_YOUR GOAL:_ Look below for the line containing "LDA predicts that cubic"; from there through the line containing "LDA predicts that hcp", both lines included, please set down each line exactly and nothing else.

START RECORD EXTRACTS

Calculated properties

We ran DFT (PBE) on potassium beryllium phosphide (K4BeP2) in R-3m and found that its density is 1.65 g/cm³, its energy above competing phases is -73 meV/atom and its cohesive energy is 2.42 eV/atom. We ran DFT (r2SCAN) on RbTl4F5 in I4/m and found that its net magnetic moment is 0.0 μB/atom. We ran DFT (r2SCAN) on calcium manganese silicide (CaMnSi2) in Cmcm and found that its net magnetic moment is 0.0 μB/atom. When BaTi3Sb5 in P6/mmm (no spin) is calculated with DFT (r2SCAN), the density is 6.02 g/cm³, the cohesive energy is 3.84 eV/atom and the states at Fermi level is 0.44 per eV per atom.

END RECORD EXTRACTS
START RECORD EXTRACTS

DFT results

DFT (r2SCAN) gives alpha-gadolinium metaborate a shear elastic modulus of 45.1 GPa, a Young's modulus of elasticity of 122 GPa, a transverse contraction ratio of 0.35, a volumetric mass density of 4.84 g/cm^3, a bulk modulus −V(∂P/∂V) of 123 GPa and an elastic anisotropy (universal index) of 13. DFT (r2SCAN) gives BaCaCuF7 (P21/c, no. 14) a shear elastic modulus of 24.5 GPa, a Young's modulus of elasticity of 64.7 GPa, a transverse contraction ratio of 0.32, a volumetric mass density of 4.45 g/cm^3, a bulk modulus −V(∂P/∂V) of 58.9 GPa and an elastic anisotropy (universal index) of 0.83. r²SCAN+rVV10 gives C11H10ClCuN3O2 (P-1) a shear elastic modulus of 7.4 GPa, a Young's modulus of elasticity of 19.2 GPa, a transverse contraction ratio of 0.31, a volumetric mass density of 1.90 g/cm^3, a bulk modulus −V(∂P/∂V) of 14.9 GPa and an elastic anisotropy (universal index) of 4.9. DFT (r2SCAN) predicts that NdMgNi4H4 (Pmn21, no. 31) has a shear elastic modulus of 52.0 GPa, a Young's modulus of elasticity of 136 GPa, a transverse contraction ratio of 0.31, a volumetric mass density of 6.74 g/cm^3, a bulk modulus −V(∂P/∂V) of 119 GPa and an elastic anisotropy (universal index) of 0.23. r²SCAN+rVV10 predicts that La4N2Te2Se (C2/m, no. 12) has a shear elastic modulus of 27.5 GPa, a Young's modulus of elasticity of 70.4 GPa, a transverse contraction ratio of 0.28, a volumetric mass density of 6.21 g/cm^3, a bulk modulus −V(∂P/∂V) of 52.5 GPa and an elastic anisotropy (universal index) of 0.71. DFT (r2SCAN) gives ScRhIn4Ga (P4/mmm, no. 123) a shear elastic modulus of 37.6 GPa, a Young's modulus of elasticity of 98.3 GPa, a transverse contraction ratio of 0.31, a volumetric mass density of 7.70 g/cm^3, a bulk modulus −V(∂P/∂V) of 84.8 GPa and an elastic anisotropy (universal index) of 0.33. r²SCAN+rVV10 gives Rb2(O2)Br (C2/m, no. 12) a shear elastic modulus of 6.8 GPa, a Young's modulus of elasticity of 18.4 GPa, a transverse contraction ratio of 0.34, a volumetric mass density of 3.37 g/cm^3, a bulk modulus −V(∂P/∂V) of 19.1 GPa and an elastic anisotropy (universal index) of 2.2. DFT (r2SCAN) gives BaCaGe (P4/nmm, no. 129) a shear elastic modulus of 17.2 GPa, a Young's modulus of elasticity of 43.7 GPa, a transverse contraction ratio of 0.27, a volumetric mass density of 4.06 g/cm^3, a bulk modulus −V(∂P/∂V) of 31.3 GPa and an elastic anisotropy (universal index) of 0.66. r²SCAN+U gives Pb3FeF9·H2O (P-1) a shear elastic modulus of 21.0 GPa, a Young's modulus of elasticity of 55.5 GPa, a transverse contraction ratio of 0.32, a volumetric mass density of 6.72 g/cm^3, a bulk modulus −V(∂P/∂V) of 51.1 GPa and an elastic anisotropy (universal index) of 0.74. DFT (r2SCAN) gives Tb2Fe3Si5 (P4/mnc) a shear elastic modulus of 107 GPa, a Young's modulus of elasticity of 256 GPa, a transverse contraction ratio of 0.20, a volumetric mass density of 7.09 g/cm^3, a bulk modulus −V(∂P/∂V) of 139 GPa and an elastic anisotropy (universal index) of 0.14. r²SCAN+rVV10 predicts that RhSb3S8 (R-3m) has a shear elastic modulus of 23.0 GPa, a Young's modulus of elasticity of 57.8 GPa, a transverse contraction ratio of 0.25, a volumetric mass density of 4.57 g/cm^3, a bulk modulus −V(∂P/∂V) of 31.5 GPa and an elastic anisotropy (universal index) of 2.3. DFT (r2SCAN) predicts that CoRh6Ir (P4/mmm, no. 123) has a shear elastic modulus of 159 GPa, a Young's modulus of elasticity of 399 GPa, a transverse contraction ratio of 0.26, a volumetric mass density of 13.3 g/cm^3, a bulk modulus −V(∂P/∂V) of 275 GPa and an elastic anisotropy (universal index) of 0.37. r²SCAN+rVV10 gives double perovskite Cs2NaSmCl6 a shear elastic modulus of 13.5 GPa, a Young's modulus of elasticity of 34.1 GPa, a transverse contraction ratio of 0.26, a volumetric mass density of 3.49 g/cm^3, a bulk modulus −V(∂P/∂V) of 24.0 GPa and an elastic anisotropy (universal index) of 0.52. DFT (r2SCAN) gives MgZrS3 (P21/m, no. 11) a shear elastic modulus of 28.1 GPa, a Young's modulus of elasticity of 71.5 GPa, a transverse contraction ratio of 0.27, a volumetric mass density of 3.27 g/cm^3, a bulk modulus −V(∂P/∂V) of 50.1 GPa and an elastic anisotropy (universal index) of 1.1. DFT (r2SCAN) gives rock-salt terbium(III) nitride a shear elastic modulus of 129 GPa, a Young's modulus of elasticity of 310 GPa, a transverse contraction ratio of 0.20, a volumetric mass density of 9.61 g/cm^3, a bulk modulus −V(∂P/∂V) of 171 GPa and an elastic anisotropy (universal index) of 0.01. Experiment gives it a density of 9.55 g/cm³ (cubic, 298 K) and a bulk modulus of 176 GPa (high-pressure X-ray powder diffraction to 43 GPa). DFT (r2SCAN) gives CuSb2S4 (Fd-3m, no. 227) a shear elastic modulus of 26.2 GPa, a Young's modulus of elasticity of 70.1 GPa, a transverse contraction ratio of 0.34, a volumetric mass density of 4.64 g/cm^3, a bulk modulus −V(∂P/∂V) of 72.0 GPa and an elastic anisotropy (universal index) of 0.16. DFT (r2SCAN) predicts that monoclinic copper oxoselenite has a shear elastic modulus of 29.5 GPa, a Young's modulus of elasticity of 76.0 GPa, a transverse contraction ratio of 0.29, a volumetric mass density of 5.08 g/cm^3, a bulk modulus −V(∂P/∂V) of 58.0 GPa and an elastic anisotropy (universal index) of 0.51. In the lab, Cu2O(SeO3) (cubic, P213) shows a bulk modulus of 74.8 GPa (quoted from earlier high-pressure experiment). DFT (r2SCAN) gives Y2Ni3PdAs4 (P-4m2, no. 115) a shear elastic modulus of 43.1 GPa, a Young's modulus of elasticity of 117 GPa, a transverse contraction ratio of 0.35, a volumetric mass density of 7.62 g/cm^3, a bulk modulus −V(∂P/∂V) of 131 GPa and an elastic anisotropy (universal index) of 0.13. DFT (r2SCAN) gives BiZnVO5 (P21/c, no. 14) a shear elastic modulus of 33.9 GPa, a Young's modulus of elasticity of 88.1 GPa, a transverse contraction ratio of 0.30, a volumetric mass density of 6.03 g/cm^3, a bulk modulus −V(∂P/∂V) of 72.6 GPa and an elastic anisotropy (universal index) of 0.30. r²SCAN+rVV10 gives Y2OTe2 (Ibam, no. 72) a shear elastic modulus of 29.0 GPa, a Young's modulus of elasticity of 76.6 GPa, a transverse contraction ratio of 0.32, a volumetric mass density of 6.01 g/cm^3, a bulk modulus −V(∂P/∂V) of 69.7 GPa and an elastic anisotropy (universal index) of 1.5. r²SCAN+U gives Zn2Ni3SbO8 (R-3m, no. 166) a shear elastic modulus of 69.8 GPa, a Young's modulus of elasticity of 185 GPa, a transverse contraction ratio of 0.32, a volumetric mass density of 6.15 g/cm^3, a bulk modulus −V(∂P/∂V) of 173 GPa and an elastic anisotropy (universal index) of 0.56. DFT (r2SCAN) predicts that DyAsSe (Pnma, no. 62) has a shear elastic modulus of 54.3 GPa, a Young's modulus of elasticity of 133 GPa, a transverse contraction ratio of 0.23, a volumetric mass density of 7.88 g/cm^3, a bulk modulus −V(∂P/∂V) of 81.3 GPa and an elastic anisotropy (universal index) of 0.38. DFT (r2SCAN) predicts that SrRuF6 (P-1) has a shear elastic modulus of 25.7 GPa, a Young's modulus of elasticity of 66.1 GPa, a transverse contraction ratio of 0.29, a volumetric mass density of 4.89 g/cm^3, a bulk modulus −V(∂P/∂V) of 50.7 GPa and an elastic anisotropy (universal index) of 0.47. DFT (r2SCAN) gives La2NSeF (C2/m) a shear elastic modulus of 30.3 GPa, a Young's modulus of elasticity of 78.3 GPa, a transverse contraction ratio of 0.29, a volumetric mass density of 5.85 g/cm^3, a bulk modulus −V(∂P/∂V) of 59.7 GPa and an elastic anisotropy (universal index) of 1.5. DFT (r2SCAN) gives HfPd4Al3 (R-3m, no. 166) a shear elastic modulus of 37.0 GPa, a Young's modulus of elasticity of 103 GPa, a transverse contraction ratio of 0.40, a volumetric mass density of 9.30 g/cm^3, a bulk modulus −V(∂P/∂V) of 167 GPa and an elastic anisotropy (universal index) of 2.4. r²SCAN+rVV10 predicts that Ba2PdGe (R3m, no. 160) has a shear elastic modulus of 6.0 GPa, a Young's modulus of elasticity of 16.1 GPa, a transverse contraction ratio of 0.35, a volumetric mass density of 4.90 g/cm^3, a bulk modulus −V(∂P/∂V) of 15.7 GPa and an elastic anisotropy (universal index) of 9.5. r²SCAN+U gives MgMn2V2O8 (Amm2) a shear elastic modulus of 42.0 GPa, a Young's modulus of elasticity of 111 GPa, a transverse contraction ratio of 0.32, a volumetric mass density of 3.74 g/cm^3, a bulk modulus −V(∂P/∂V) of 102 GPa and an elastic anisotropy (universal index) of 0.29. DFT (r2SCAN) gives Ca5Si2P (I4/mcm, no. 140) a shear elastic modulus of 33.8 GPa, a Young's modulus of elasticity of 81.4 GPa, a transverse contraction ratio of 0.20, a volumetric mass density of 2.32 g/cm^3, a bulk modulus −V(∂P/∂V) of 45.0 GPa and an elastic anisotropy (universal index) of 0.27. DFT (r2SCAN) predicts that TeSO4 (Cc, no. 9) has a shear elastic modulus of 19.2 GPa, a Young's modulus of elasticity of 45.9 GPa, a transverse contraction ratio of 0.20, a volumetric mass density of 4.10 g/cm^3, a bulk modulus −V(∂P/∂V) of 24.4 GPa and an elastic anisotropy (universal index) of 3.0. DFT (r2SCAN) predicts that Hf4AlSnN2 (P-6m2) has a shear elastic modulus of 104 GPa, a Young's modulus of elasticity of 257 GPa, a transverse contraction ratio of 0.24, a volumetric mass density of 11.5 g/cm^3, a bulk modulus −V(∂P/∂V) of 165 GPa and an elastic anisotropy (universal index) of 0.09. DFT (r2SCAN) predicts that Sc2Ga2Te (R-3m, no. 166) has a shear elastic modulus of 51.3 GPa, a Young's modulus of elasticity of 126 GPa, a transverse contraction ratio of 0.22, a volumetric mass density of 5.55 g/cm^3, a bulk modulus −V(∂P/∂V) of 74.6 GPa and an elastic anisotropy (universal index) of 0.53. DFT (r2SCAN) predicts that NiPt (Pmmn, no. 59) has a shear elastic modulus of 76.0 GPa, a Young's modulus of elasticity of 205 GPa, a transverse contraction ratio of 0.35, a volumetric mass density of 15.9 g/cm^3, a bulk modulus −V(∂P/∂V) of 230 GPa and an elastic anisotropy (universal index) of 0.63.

END RECORD EXTRACTS
START RECORD EXTRACTS

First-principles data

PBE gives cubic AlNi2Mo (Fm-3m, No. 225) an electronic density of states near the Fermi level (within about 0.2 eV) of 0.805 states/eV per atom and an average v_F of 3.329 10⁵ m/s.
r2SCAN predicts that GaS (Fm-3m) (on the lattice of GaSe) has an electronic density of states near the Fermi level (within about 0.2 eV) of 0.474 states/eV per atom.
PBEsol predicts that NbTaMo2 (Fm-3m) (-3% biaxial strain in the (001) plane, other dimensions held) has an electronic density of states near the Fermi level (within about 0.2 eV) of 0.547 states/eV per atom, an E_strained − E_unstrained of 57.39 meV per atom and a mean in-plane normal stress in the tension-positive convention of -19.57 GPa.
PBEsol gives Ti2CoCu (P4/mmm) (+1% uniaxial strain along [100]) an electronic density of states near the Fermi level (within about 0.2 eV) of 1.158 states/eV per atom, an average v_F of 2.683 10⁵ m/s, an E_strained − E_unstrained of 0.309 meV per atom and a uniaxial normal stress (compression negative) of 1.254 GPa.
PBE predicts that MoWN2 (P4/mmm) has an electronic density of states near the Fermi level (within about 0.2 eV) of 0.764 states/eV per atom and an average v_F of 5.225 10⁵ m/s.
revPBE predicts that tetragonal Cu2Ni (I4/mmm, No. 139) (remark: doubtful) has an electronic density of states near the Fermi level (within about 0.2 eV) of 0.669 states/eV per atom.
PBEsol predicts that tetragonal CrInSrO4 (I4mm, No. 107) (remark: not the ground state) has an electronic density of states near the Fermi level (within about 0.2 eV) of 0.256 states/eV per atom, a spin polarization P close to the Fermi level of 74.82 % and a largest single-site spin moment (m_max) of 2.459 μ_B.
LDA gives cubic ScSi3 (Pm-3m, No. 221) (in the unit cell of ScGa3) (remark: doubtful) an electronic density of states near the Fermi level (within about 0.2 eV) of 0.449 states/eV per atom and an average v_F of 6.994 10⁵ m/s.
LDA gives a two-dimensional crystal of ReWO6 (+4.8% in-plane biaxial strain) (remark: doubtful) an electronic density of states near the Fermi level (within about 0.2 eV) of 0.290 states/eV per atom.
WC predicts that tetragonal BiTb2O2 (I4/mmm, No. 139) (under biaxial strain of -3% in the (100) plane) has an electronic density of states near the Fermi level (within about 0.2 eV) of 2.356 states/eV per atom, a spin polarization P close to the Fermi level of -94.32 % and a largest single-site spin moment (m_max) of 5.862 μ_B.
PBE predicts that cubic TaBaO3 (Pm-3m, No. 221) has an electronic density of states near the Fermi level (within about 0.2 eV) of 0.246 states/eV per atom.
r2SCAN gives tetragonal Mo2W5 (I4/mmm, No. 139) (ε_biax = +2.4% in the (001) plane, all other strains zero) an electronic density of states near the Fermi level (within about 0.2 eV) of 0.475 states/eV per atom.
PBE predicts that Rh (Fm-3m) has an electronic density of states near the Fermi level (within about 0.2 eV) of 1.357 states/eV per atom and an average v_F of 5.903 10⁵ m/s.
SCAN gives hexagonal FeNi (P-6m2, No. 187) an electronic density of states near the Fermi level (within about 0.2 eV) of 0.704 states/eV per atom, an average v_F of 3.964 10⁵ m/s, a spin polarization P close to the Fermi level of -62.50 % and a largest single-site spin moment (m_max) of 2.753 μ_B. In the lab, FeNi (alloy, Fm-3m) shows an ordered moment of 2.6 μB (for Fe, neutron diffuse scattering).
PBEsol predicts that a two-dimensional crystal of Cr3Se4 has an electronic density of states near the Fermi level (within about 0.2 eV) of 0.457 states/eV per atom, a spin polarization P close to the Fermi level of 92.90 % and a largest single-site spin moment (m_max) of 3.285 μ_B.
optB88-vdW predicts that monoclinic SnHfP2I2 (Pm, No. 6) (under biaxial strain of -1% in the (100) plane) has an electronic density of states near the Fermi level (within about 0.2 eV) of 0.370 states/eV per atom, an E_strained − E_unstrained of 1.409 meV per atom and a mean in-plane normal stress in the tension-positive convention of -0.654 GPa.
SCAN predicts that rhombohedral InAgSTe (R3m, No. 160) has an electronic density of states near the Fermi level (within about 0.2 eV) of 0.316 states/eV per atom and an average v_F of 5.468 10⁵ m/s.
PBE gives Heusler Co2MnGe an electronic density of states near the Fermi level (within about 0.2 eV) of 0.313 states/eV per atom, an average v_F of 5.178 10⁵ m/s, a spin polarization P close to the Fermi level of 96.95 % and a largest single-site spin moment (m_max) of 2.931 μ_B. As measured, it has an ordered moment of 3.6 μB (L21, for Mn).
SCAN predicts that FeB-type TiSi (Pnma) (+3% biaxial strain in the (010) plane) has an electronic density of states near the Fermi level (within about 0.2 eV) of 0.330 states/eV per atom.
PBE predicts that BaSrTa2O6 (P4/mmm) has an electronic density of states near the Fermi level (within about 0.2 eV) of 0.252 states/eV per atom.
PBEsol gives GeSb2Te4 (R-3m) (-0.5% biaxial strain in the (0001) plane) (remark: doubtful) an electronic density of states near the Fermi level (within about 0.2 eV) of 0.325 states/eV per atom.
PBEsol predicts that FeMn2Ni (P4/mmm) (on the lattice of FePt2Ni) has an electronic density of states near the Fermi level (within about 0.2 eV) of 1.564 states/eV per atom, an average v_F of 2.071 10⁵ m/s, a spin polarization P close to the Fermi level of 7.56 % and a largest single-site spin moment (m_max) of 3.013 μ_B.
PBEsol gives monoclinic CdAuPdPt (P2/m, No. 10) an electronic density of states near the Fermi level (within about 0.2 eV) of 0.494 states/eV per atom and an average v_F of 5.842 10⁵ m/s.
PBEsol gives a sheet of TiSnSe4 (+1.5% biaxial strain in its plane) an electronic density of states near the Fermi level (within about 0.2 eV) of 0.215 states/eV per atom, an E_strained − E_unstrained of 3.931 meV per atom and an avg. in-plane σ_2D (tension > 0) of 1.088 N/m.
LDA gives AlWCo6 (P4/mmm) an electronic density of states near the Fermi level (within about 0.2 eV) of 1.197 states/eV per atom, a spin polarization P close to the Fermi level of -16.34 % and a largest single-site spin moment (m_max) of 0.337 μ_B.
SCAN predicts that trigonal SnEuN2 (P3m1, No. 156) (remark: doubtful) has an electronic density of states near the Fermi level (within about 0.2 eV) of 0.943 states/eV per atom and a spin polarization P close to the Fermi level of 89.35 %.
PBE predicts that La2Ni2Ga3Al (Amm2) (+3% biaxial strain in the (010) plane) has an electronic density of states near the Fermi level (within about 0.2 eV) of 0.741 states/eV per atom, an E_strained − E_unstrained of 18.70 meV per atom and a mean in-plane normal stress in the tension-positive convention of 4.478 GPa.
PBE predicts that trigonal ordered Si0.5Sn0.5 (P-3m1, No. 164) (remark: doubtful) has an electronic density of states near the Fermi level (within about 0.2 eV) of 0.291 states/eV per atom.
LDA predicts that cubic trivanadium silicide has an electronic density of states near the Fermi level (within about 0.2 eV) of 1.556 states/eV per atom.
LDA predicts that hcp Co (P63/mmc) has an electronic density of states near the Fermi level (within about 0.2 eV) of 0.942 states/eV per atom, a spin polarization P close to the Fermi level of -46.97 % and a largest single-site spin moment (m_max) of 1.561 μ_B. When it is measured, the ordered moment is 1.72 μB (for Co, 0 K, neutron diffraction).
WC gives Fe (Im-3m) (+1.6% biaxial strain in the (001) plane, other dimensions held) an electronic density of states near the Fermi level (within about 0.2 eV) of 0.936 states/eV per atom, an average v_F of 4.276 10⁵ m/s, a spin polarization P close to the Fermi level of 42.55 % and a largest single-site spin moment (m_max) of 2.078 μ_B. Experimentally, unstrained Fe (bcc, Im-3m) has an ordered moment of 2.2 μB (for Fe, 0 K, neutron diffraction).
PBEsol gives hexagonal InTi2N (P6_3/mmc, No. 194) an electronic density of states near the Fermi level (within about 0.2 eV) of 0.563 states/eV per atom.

END RECORD EXTRACTS

_SOLUTION TO THIS TASK:_
LDA predicts that cubic trivanadium silicide has an electronic density of states near the Fermi level (within about 0.2 eV) of 1.556 states/eV per atom.
LDA predicts that hcp Co (P63/mmc) has an electronic density of states near the Fermi level (within about 0.2 eV) of 0.942 states/eV per atom, a spin polarization P close to the Fermi level of -46.97 % and a largest single-site spin moment (m_max) of 1.561 μ_B. When it is measured, the ordered moment is 1.72 μB (for Co, 0 K, neutron diffraction).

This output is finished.